▸ **GOAL OF THE EXERCISE**: Look for "case" in each line of the records, and copy the lines that have it.

▸ **THE DATA**:
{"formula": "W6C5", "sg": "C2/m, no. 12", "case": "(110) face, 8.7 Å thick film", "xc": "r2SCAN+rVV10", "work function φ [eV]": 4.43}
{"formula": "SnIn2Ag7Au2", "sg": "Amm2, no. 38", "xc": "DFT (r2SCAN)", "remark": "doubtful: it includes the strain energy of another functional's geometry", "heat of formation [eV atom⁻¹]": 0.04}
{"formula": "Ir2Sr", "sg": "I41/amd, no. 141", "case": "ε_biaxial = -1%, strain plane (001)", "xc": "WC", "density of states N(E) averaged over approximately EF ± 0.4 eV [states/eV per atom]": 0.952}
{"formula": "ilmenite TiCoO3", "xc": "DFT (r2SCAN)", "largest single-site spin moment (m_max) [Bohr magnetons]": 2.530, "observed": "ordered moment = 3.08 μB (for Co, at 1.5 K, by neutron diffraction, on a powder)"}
* * *
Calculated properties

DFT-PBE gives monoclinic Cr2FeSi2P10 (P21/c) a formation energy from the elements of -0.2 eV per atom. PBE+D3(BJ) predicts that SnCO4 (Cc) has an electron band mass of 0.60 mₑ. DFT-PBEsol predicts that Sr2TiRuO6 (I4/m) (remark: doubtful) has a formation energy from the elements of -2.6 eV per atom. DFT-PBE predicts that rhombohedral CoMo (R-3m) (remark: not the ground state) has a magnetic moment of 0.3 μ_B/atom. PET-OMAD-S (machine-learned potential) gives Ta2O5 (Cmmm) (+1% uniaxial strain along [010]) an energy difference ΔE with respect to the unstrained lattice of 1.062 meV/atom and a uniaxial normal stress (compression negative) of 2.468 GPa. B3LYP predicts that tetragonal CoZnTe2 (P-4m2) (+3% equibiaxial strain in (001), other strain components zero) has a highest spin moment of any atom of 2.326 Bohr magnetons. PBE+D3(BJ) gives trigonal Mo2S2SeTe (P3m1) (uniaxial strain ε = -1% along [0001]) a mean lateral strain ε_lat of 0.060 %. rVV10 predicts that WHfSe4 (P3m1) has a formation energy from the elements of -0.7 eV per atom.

▸ **YOUR RESPONSE**:
{"formula": "W6C5", "sg": "C2/m, no. 12", "case": "(110) face, 8.7 Å thick film", "xc": "r2SCAN+rVV10", "work function φ [eV]": 4.43}
{"formula": "Ir2Sr", "sg": "I41/amd, no. 141", "case": "ε_biaxial = -1%, strain plane (001)", "xc": "WC", "density of states N(E) averaged over approximately EF ± 0.4 eV [states/eV per atom]": 0.952}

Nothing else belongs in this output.